If you are a builder, it’s an amazing time to be creating web applications, there are so many one-click hosting platforms - Vercel, Netlify, Render, Fly, and about a dozen others that I’ve forgotten about. Heroku pioneered the “global deployment with one cli command” for Rails apps all the way back in 2007, but platforms today can support multiple languages/frameworks, native and container runtimes, and hook directly into SCM systems like Github to eliminate the need for a cli. (In fact, if you are reading this on JumpWire’s blog, you are looking at Netlify, and we release new versions of our site simply by merging PRs into a Github repo.)

However serverless SQL databases, particularly PostgreSQL, have been lagging a bit, at least in a pure “serverless” configuration. Sure, Heroku and AWS provide database instances on demand, but they are “always on” processes with time-based pricing instead of utilization-based pricing. (DynamoDB fits the utilization-based model, but good luck trying to use SQL!)

This is in spite of SQL RDBMS still being the persistence layer of choice for most frameworks, and most developers! We love to model data relationally, it’s easy to reason about, and plenty of people know how to use SQL.

But now this is starting to change! Startups like Neon.tech have launched in the last year to fill this gap, providing serverless PostgreSQL to the masses. Vercel also recently announced that they are partnering with Neon to offer turnkey PG databases to apps running on the Vercel platform.

Servers are dead
Run my own database servers? naaaah

What’s the catch?

One immediate concern of this architecture marvel is with security, as your database must be connected directly to the internet. This is by design, it’s how you as the customer is going to connect to the db. But it comes with immense risk - if by mistake your credentials are leaked (who hasn’t committed passwords into code before?), it’s trivial for someone to run off with all of your data! Unfortunately, these sort of leaks aren’t so uncommon, here’s one from May 2022 - https://www.scmagazine.com/analysis/breach/digital-health-company-mynurse-reports-data-access-will-stop-operations

This is in contrast to the “always on” database server, which can be deployed into a private VPC. A VPC creates a network segmentation from the Internet, offering another layer of security defense around your data.

So what’s to be done, do we need to manage our own database infrastructure just to protect the data inside?

Let’s use JumpWire, this is a great use-case for field encryption!

Setup

In this example, our app collects customer personal information like names, addresses, and social security numbers. We’re going to deploy an API on Fly.io using express.js, and it’s backed by a database running on Neon.tech.

### REQUIRED ACTION
According to the article on serverless PostgreSQL and field encryption, why does connecting the database directly to the internet carry immense risk? Respond in one or two sentences.

### DATASET ENTRIES
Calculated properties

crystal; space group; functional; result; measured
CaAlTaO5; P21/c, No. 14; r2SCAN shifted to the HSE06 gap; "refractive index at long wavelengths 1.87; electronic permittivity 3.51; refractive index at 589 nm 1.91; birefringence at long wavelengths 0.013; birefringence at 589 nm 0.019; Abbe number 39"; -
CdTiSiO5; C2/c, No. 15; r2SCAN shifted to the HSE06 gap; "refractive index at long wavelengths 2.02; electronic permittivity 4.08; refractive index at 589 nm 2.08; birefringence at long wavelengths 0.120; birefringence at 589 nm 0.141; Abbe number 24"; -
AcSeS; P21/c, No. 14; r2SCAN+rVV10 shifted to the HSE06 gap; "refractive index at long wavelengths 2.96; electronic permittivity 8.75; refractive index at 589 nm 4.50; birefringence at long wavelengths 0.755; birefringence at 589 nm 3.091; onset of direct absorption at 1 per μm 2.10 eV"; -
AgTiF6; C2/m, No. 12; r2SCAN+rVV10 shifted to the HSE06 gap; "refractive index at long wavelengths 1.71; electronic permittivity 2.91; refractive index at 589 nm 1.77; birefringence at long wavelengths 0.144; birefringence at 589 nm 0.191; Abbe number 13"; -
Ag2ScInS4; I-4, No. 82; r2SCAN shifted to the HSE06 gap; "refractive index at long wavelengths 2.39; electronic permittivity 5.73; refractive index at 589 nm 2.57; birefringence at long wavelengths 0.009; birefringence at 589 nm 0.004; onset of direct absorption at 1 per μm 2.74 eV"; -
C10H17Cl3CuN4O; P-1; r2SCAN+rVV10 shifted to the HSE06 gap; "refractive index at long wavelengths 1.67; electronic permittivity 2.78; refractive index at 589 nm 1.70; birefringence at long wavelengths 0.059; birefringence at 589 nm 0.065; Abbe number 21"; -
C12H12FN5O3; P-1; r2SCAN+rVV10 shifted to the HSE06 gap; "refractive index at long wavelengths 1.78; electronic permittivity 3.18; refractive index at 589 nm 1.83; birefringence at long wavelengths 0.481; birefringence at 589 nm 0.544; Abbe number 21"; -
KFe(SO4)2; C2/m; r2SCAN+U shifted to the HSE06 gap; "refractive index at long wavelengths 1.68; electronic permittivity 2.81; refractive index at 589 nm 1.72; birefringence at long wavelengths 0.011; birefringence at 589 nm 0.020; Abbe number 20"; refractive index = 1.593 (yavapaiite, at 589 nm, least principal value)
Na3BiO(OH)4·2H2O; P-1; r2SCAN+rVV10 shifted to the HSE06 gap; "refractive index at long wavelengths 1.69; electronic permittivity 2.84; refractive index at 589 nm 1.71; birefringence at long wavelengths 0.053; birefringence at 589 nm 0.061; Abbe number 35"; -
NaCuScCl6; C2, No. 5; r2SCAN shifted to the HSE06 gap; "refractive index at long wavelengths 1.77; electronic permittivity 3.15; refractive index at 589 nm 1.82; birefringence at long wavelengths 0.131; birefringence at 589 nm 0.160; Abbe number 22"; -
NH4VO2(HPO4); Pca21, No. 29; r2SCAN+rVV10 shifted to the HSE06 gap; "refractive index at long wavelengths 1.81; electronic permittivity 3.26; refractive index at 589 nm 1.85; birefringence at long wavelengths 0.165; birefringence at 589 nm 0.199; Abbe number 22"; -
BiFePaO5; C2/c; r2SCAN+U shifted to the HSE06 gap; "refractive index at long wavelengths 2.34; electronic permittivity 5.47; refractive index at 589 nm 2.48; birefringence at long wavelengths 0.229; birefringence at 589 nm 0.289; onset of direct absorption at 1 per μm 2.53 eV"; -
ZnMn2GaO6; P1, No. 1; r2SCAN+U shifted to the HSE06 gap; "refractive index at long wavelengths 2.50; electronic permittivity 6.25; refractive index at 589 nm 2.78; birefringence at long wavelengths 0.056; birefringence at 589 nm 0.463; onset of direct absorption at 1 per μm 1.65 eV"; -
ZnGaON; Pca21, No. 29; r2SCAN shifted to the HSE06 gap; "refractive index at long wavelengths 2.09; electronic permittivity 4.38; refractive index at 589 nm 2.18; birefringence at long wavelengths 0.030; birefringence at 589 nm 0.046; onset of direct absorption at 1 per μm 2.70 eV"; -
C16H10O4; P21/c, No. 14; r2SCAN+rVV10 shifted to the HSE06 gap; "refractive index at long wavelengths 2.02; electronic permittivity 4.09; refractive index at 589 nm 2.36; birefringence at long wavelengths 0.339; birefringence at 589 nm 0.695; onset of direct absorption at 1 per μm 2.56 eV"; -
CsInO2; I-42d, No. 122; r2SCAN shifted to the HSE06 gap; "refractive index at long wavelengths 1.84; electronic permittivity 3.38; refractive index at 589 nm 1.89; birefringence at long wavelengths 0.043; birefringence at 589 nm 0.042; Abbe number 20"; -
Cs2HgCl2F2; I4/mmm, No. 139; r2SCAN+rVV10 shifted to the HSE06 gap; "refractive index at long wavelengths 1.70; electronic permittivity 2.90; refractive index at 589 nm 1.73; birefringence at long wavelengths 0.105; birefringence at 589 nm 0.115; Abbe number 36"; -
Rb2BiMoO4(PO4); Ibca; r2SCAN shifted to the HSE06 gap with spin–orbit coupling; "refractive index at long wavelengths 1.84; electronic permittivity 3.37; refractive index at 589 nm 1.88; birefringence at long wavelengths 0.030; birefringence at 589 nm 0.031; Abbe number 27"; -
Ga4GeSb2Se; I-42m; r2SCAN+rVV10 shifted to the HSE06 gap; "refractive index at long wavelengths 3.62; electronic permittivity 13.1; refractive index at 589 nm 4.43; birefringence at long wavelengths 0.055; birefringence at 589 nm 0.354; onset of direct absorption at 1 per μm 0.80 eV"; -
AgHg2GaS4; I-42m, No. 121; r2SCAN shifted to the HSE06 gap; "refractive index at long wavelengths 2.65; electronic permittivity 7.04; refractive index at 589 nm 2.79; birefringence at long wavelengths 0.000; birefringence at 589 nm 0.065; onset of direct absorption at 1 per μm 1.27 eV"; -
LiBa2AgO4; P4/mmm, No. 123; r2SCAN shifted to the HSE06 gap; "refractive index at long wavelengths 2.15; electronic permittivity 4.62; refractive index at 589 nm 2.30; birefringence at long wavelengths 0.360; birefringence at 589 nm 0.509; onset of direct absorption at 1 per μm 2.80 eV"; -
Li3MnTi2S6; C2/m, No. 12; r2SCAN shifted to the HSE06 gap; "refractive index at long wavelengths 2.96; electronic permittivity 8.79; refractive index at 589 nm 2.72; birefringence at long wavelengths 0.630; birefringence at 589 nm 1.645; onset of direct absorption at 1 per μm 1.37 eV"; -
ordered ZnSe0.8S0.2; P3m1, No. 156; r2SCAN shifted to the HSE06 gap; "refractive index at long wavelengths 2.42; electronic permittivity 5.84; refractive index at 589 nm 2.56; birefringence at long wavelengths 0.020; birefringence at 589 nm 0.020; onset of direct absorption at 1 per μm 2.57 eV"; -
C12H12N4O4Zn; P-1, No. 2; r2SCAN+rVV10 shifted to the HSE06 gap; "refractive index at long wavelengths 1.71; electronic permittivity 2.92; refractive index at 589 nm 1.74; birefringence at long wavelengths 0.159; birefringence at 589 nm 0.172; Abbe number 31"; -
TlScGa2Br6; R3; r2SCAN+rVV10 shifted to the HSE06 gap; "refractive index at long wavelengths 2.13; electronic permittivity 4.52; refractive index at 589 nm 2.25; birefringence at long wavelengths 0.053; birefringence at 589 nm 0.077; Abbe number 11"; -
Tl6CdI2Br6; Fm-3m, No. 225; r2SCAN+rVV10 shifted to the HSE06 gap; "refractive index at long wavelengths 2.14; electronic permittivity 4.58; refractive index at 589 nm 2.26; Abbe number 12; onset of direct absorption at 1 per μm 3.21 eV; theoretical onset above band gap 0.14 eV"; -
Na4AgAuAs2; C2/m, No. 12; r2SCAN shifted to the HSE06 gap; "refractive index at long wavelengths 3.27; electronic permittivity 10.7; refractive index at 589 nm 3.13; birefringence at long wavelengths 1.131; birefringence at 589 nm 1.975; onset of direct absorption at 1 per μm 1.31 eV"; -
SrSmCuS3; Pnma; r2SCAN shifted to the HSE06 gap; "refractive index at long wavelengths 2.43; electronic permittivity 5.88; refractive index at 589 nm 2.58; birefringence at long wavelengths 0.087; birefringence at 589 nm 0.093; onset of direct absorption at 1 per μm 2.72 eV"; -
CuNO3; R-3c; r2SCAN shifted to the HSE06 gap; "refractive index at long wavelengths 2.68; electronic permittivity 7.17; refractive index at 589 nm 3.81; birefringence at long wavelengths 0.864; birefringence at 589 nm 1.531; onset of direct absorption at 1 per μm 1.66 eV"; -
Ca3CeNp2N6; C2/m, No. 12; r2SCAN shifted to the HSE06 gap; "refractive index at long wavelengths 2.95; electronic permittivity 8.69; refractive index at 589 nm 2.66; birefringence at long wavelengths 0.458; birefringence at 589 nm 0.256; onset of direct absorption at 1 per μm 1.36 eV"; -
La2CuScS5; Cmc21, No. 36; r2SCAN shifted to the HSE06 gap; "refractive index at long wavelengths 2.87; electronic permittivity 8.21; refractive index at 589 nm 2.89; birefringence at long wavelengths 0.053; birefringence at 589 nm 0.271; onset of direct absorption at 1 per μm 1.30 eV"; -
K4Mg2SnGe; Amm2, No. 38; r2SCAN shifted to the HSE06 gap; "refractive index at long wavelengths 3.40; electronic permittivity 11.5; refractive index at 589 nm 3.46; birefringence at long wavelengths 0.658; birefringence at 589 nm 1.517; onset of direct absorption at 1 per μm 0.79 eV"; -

### TASK SOLUTION
If credentials are leaked by mistake, it is trivial for someone to run off with all of the data in the database.